Alex Clark '16, the president of Phi Alpha Tau, has joined Emerson STANDS and implores college men to actively engage in dialogue and prevention of power-based interpersonal violence, which includes sexual assault. (Courtesy Photo)
Alex Clark ’16 said that before arriving at Emerson, the last thing he wanted was to be a part of Greek life. Now president of the Phi Alpha Tau fraternity, Clark, who is gay, is using his leadership role to encourage more male students to raise awareness of power–based interpersonal violence, and is an active member of Emerson STANDS—an acronym for Stand Together, Act Now, Do Something—through Emerson Violence Prevention and Response (VPR).

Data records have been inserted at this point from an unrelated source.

First-principles data

alpha-cristobalite silicon(IV) oxide(100), film thickness 7.6 Å / PW91 (remark: doubtful: it includes the strain energy of another functional's geometry) / specific surface energy 0.64 J/m²; vs observed: SiO2 (amorphous, fused silica): mean surface energy = 0.3 J/m² (approximate, solid-vapour)
PtSeTe [P3m1], (11-20) surface, 3.9 Å film / PET-MAD-S 1.6 (machine-learned potential) / specific surface energy 0.57 J/m²
rh-diindium trioxide(0001), film thickness 19.3 Å / SevenNet-0+D3(BJ) (machine-learned potential) / specific surface energy 1.28 J/m²
HfWN2 [P-6m2], (11-20) surface, 7.3 Å film / LDA (remark: doubtful: it includes the strain energy of another functional's geometry) / specific surface energy 1.40 J/m²
monoclinic Nb6C5 [C2/m], (110) surface, 4.5 Å film / MACE-MPA-0 (machine-learned potential) / specific surface energy 2.39 J/m²
AsBiNi2(11-20) [P-6m2], film thickness 3.8 Å / PBE+rVV10L (remark: doubtful: it includes the strain energy of another functional's geometry) / specific surface energy 0.65 J/m²
ZrTa2C3 [Immm], (001) surface, 4.8 Å film / r2SCAN (remark: doubtful: it includes the strain energy of another functional's geometry) / specific surface energy 4.08 J/m²
CsCl-type MnV(110), film thickness 8.1 Å / WC (remark: doubtful: it includes the strain energy of another functional's geometry) / specific surface energy 3.43 J/m²
wurtzite cadmium(II) telluride(10-10) [P63mc], film thickness 11.8 Å / PBE (remark: doubtful: it includes the strain energy of another functional's geometry) / specific surface energy 0.17 J/m²
RhRu2(0001) [P-3m1], film thickness 13.2 Å / LDA / specific surface energy 3.55 J/m²
AgAl6(11-20) [R-3], film thickness 3.8 Å / LDA (remark: doubtful: it includes the strain energy of another functional's geometry) / specific surface energy 1.05 J/m²
FeRu(110) [P4/mmm], film thickness 3.6 Å / PBE (remark: doubtful: it includes the strain energy of another functional's geometry) / specific surface energy 3.13 J/m²
B20 GaPt(001), film thickness 9.9 Å / PBE / specific surface energy 0.99 J/m²
C49-titanium disilicide(100), film thickness 5.3 Å / PBEsol / specific surface energy 2.32 J/m²
hafnium zirconate (HfZrO4) [Pmmn], (100)-oriented surface, film thickness 3.6 Å / PBE / specific surface energy 0.81 J/m²
B1 cadmium monoxide(110), film thickness 20.3 Å / PBE / specific surface energy 1.15 J/m²; vs observed: CdO (Fm-3m): mean surface energy = 0.5 J/m² (rough surface enthalpy from heat of dissolution of powder, heat of solution calorimetry)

Simulation summary

formula  case  theory  remark  s-orbital spin population in the atom's PAW sphere [electrons]  spin-up minus spin-down p occupancy of the atom's PAW sphere [electrons]  on-site d spin population (PAW sphere) [electrons]
InGaZnO₄ in the amorphous phase  Ga atom (neighbours O at 1.81, 1.84 and 1.96 Å; nearest metal Ga at 2.98 Å; 1.98 Å from the defect) with the most spin in its sphere at an O vacancy (charge +1; the missing O was bonded to 1 In, 2 Ga and 1 Zn; nearest metals Ga at 2.0 Å, In at 2.4 Å, Ga at 2.5 Å, Ga at 2.8 Å and Zn at 2.9 Å)  LAK on r²SCAN geometries  a learned potential made the glass; it may ionize in a larger cell; this form is never the stable one in HSE06  0.122  0.100  0.002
Simulation summary

Calculations on Ti3AuB4 (space group P-6m2) with DFT-r2SCAN yield a formation energy from the elements of -0.90 eV/atom.

Calculations on MoP2 (space group C2/m) with phonons alone in PBEsol, at 300 K yield an electron MFP at room temperature of 7.7 nm.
Computed values

Task: estimate the optB88-vdW result for Ta2CN (space group #187) (uniaxial strain ε = +2.4% along [0001]) (remark: without LO-TO splitting).
Answer: highest Γ-point phonon frequency 617 1/cm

“If you ever find yourself in a situation where you feel unsafe, know that Emerson provides resources to make this a safe campus,” said Clark, a Visual and Media Arts major, who is also executive producer of the 34th Annual EVVY Awards.
Next month, Clark; fellow Tau brother Chris Dobens ’16, a Marketing Communication major; and VPR Director Melanie Matson are planning to attend the 2015 Conference on College Men at the University of Massachusetts Amherst, where they will lead a session on what men can do to prevent violence on college campuses.

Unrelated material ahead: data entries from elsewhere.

{"compound": "GeHMn3", "space_group": "Pm-3m", "system": "element: H", "method": "DFT-r2SCAN", "theoretical band gap with all the H removed [eV]": 0.00}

Computed values

r2SCAN meta-GGA predicts that TaMoO₄ (I4₁md, No. 109) has an energy of formation of -2.54 eV per atom.
r2SCAN meta-GGA predicts that CsAlSi₄Te₁₀ (I4̄, No. 82) has an energy of formation of -0.32 eV per atom.
DFT (PBEsol) predicts that CaNiSi (Pnma, No. 62) has an energy of formation of -0.56 eV per atom.
r2SCAN meta-GGA gives ScGa(BO3)2 (R-3) an energy of formation of -2.81 eV per atom.
r2SCAN+rVV10 gives Cs₂Rb₂PdTe₂Cl₂ (Cmcm, No. 63) an energy of formation of -1.56 eV per atom.
r2SCANh predicts that Sr₃Nd₄O₉ (C2/m, No. 12) has an energy of formation of -3.34 eV per atom.
r2SCAN meta-GGA predicts that Ta3Co8Ni (P4/mmm) has an energy of formation of -0.11 eV per atom.
r2SCAN+rVV10 gives AgMg₂GaTe₄ (I4̄2m, No. 121) an energy of formation of -0.65 eV per atom.
revTPSS predicts that Hf₃Os₂AuHg (Cmmm, No. 65) has an energy of formation of -0.48 eV per atom.
r2SCAN meta-GGA predicts that B2 TiOs (Pm-3m) has an energy of formation of -0.82 eV per atom.
r2SCANh predicts that Nb₁₈O₁₉ (P4/mmm, No. 123) has an energy of formation of -2.25 eV per atom.
r2SCAN meta-GGA predicts that Nb₂AlC MAX phase (P6₃/mmc, No. 194) has an energy of formation of -0.60 eV per atom.
HSE06 hybrid DFT gives BiCdSbO6 (P312) an energy of formation of -1.07 eV per atom.
r2SCAN meta-GGA gives Mg3HgAl4Se10 (C2) an energy of formation of -1.09 eV per atom.
r2SCAN meta-GGA gives SrCaPd (Pnma, No. 62) an energy of formation of -0.49 eV per atom.
r2SCAN meta-GGA gives rankinite (tricalcium disilicate) an energy of formation of -3.30 eV per atom. When it is measured, the formation enthalpy is -3949 kJ/mol (rankinite, 298.15 K).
{"compound": "amorphous SiO2 with 1.4 free OH per nm²", "system": "etch step (*O)3SiF + HCl(g) → (*O)2SiClF + *OH (HCl breaking the Si-O back bond), at the Si that starts bonded to F at 1.58, O at 1.62, O at 1.64 and O at 1.66 Å, whose 1.66 Å bond breaks, 1.45 nm² cell", "method": "r²SCAN+rVV10", "remark": "one patch of a glass that a learned potential made; one site of one small amorphous model; the surface is metastable, as it has a lower form; so low a frequency is only rough", "lower bound on the imaginary frequency of the transition state [cm-1]": 168}
{"compound": "(100) surface of Si0.5Ge0.5 in the 2×1 reconstruction with one H at each end of every dimer", "system": "etch step (*Si)2SiF2 + HF(g) + H2O(g) → (*Si)SiF3 + *SiH + H2O(g) (HF breaking the Si-Si back bond, with H2O as the proton's relay; once the site has reacted with 1 HF), Si site with initial bond lengths Si–F 1.60 and 1.61 Å, Si–Si 2.34 and 2.35 Å, cleavage of the 2.35 Å bond, 1.22 nm² surface cell", "method": "r²SCAN+rVV10", "remark": "one random arrangement of the alloy; so low a frequency is only rough", "lower bound on the imaginary frequency of the transition state [cm-1]": 111}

How did you become interested in helping VPR?
Coming to Emerson, I never wanted to join Greek life because of the stigma about it in the media. You see movies where fraternities promote an environment all about partying and taking advantage of women, and I thought I had to fit that stereotype if I were to join a frat. However, at Emerson, it’s all about being the best you can. When I was elected president of Tau, sexual violence became a prominent issue societally that we needed to tackle because, while Tau is different from most fraternities, those stereotypes exist for a reason. There are organizations allowing this type of violence to happen, but there are fraternities that want to change the conversation. At the end of the day, it is our responsibility to take action; if we have the power to create a stereotype, we have the power to take it away.

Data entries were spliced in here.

DFT results

HgCd7Te8 [P3m1, #156]
functional: PET-MAD-S 1.6 (machine-learned potential)
formation enthalpy: -0.53 eV atom⁻¹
Simulation summary

Calculations on a (100)-oriented film of intermetallic CaPd₂Sn (thickness t ≈ 8 Å (ordered-cell indices)) with HISS yield an electron work function of 3.49 eV.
Simulation summary

## NaCaCu2Sb2 (P4mm)
r2SCAN+rVV10 results
bulk modulus: 52 GPa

DFT results

Q: What does MACE-MPA-0 (machine-learned potential) give for Pd4RhZn5 (space group P4/mmm, No. 123) (+2% uniaxial strain parallel to [001])?
A: The total energy per atom referenced to zero strain is 0.475 meV/atom and the axial stress under uniaxial loading (tensile positive) is 0.477 GPa.

Q: What does PBEsol give for V5Se4 (space group I4/m)?
A: The DOS within ~0.2 eV of E_F is 0.703 states/eV per atom.

Task: estimate the PBEsol result for SrCo3B (space group Imma).
Answer: ΔH_f 0.03 eV per atom

Task: estimate the TPSS result for SSb4Se5 (space group C2/m, No. 12) (biaxial ε_∥ = -1.2%, (001) plane).
Answer: DOS within ~0.2 eV of E_F 0.141 states/eV per atom

Task: estimate the HSE06 result for Ir6ScV (space group P4/mmm, No. 123).
Answer: theoretical bandgap energy 0.00 eV

Q: What does r2SCAN give for AlNbNi2 (space group P4/mmm, No. 123) (same cell size and shape as NbPd2Al)?
A: The Θ_D (elastic) is 373.4 K.
Experiment gives unstrained AlNbNi2 (Fm-3m) a Debye temperature of 280 K (calorimetric, low-temperature specific heat).

Q: What does DSH give for C12H14N4O6Zn (space group P-1, No. 2) (pressure: 2 GPa)?
A: The theoretical minimum direct energy gap is 5.911 eV.

Task: estimate the PBEsol result for B7NP6 (space group I-4m2, No. 119) (biaxial ε_∥ = +1.5%, (001) plane).
Answer: CBM effective mass 0.32 m0

Q: What does HSE06+D3 give for C14H4S12 (space group P-1) (+3% uniaxial strain along [010]) (remark: doubtful: the cells may differ in a second way, such as a distortion that only some of them made, so their differences needn't come from the stated change)?
A: The V/N is 16.4 Å^3/atom.
Measurements on unstrained C14H4S12 (P-1) find a volume of 15.67 Å³/atom (292 K, diffraction).

Task: estimate the TASK result for CrLaO4 (space group I4_1/a, No. 88) (NSP calculation).
Answer: DOS within ~0.4 eV of E_F 0.783 states/eV per atom

Q: What does PBEsol give for BGa2N3 (space group Imm2, No. 44) (pressure: 10 GPa)?
A: The hole effective mass (harmonic mean over directions) is 0.514 m0.

Task: estimate the PET-MAD-S 1.6 (machine-learned potential) result for Sr2Te3 (space group P-1, No. 2).
Answer: frequency of the lowest Γ-point optical mode (negative values denote imaginary frequencies) 55.41 cm⁻¹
Simulation summary

## BaAuSb [P-6m2]
HSE06 results
theoretical bandgap: 0.00 eV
Q: What does r2SCAN+rVV10 give for Y7Te8I5 in Imm2, #44?
A: The average volume per atom is 37.4 A^3/atom.

Task: estimate the HSE06 result for Ca4MgHgP4 in Cm, #8.
Answer: average volume per atom 23.6 A^3/atom

Task: estimate the r2SCAN+U result for NiFe2O4 in Ima2, #46.
Answer: crystal density 5.16 g/cc and energy relative to the most stable decomposition products 121 meV atom⁻¹
In experiments on NiFe2O4 (inverse spinel, Fd-3m), the density is 5.26 g/cm³.

Task: estimate the PBEsol+DMFT at 600 K, paramagnetic result for LaMn3V4O12 in Im-3, #204 (double counting: following, kelvin: 600).
Answer: DMFT gap in the paramagnetic phase 0.2 eV, maximum single-axis long-lived local moment of the paramagnetic phase from DMFT 4.0 Bohr magnetons and largest DMFT instantaneous on-site magnetic moment (z component) 4.02 Bohr magnetons

Q: What does PBE give for Ca2PdSn in Fm-3m, #225?
A: The net magnetic moment μ is 0.00 μB per atom.

Q: What does r2SCAN give for Cs2LuAlO4 in Pca21?
A: The crystal density is 5.61 g/cc, the energy relative to the most stable decomposition products is 20 meV atom⁻¹ and the cohesive energy is 5.38 eV atom⁻¹.

Task: estimate the PBEsol+DMFT at 600 K result for KLa2NiO5 in P21/c, #14 (double counting: following, kelvin: 600).
Answer: magnetic-ion contribution to the states at the poorer edge of that gap 31 %

Task: estimate the r2SCAN result for AgCuFeF6 in C2, #5.
Answer: crystal density 4.61 g/cc and cohesive energy 3.86 eV atom⁻¹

{"compound": "1T-platinum diselenide", "method": "PBE+D3(BJ)", "ΔHf [eV/atom]": -0.38}
{"compound": "Cs4Sn3PbI12", "space_group": "Pm", "method": "DFT (PBE)", "average volume per atom [Å³ per atom]": 47.6}
{"compound": "TaWMo2Se8", "space_group": "Pmm2", "system": "V_{Se}^{×} defect (next to 2 Mo and 1 Ta), 24-atom cell", "method": "PBE+D3(BJ)", "mean outward displacement of first-shell atoms from the defect site [Å]": -0.110, "maximum atomic displacement in the host lattice [Å]": 0.157}
{"compound": "Mg10InAs", "space_group": "Amm2", "method": "DFT (PBEsol)", "average DOS within approximately ±0.4 eV of the Fermi level [states/eV per atom]": 0.395}
{"compound": "MnP-type CrP", "space_group": "Pnma", "method": "DFT (r2SCAN)", "average DOS within approximately ±0.2 eV of the Fermi level [states/eV per atom]": 0.776}
{"compound": "WNbO4", "space_group": "Cmmm", "system": "(010) surface, 10.6 Å film", "method": "DFT (PBEsol)", "mean NN distance [Å]": 1.955, "film thickness (nucleus to nucleus) [Å]": 9.896, "min. internuclear distance [Å]": 1.891}
{"compound": "CsSeO4", "space_group": "I41/amd", "method": "DFT (PBE)", "remark": "doubtful", "average DOS within approximately ±0.4 eV of the Fermi level [states/eV per atom]": 0.804}
{"compound": "GaAlO3", "space_group": "Cm", "system": "Cl_{O} defect (next to 1 Al and 2 Ga), 1 in 18", "method": "DFT (PBE)", "a [Å]": 12.61, "b [Å]": 3.038, "lattice parameter c [Å]": 5.855, "avg. dopant–NN distance (3 neighbors) [Å]": 2.285, "ΔV_atom/V_atom [%]": 5.589}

## Ti3Zn2O (P4132), Ga_Zn defect, on 1 of 8 sublattice sites
MACE-MPA-0 (machine-learned potential) results
ΔE_sub: -0.63 eV

## K2HgGeI6 (R3), Au_Hg defect, on 1 of 4 sublattice sites
r²SCAN results
ΔE_sub: 1.37 eV

## dinickel boride (I4/mcm), Na_Ni defect, on 1 of 16 sublattice sites
OFR2 results
remark: doubtful: it includes the strain energy of another functional's geometry
ΔE_sub: 2.82 eV

## Sc2CoAl4Ge2 (I4/mmm), Cu substituting for Ge, 1 in 8
r2SCAN+rVV10 results
ΔE_sub: 1.17 eV

## Ga4NAs3 (Amm2), Zn_Ga defect (next to 2 N), on 1 of 16 sublattice sites
PET-MAD-S 1.6 (machine-learned potential) results
ΔE_sub: -0.12 eV

## lithium niobate-type magnesium titanate, Br_O defect, on 1 of 24 sublattice sites
optB88-vdW results
remark: doubtful: it includes the strain energy of another functional's geometry
ΔE_sub: 6.12 eV

## thortveitite-type yttrium disilicate, Bi_Y defect, on 1 of 6 sublattice sites
r2SCAN+rVV10 results
ΔE_sub: 6.91 eV

## CaLa5 (P4/mmm), Hf_Ca defect, on 1 of 4 sublattice sites
HSE results
ΔE_sub: 1.26 eV

## B2 TiCo, Si_Co defect, on 1 of 16 sublattice sites
PET-OMat-S (machine-learned potential) results
ΔE_sub: -0.26 eV

## Ga6P5Sb (P3m1), Si_Ga defect (site 3 of 6), on 1 of 18 sublattice sites
SOGGA results
ΔE_sub: 1.14 eV

## InGa6As7 (Imm2), Ge_Ga defect (site 2 of 3), on 1 of 12 sublattice sites
HSE results
remark: doubtful: it includes the strain energy of another functional's geometry
ΔE_sub: 1.75 eV

## A15 niobium-tin, Mo_Nb defect, on 1 of 24 sublattice sites
r²SCAN results
ΔE_sub: 0.13 eV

Task: estimate the r²SCAN result for CaHfNaNbO6 (space group F-43m).
Answer: CBM effective mass 0.52 m0

Task: estimate the LMBJ result for AsBiO5Pb (space group P-1).
Answer: CBM effective mass 0.78 m0

Q: What does HSE give for the lithium tantalum telluride LiTaTe2 (space group P63/mmc)?
A: The CBM effective mass is 0.39 m0.

Task: estimate the r²SCAN result for LiNbO3-type MgTiO3 (space group R3c) (remark: doubtful).
Answer: CBM effective mass 1.93 m0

First-principles data

Crystal & Symmetry & Functional & Result \\
\hline
WRe$_{3}$Ru$_{2}$B$_{9}$ & P6$_{3}$mc, No. 186 & r2SCAN meta-GGA & modulus of rigidity (G) 238 GPa; E-modulus 578 GPa \\
Be2AlCN & R3m & r2SCAN meta-GGA & incompressibility 201 GPa \\
CaSnSCl$_{2}$ & Imm2, No. 44 & the Bethe-Salpeter equation (on r2SCAN's bands) & E$_{b}$^BSE (lowest singlet exciton) 0.633 eV; energy of the first bright exciton relative to the lowest singlet exciton 0.000 meV; E(first non-dark singlet) − E(S$_{1}$) 0.000 meV; total oscillator strength of the lowest bright exciton 1.81 per nm³; f$_{osc}$ (first bright exciton, optimal polarization) 5.4 per nm³; singlet–triplet energy gap ΔE$_{ST}$ 442.1 meV \\
Sr$_{2}$OI$_{2}$ & Ibam, No. 72 & HSE06 hybrid DFT & calculated band gap 4.42 eV \\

What are you doing to prevent power–based interpersonal violence on campus?
Emerson is beginning to further establish the VPR office and I have worked closely with Melanie [Matson] to pursue this change. Also, Tau’s sister sorority, Kappa Gamma Chi, hosts an annual event called Emerald Empowerment Week to campaign against sexual assault and interpersonal violence, and I asked how Tau could get involved. This year’s theme, “Because We Are Equal,” was a great way for Tau to fit in because we realize that sexual violence happens to both females and males. This year, we co-sponsored two events. We screened The Hunting Ground, a documentary film I think everyone should watch. We also co-sponsored the Pay It Forward campaign, where we filmed Emerson students talking about their idea of what consent means and why it is an important issue to address on Emerson’s campus. Additionally, Phi Alpha Tau, along with VPR, hosted a screening and discussion of the film The Mask You Live In, [which examines] masculinity and what it means to be a man.
What does it mean to you to have a campus free of sexual assault and power-based violence?
I think it means that you can be any place on campus in any group of Emerson students and feel safe. You can walk down the street or go to class and never feel afraid or on edge. No one will question, “Can I do this” or “Can I wear this.” This will open up the conversation and people will feel comfortable speaking about these subjects. Emerson is taking a leadership role on this issue and many Greek organizations at Emerson are trying to make a positive impact. Tau specifically has spoken to Greek organizations at other Boston schools to make this a safer city. I think it will have a big impact throughout Boston and spread throughout the country.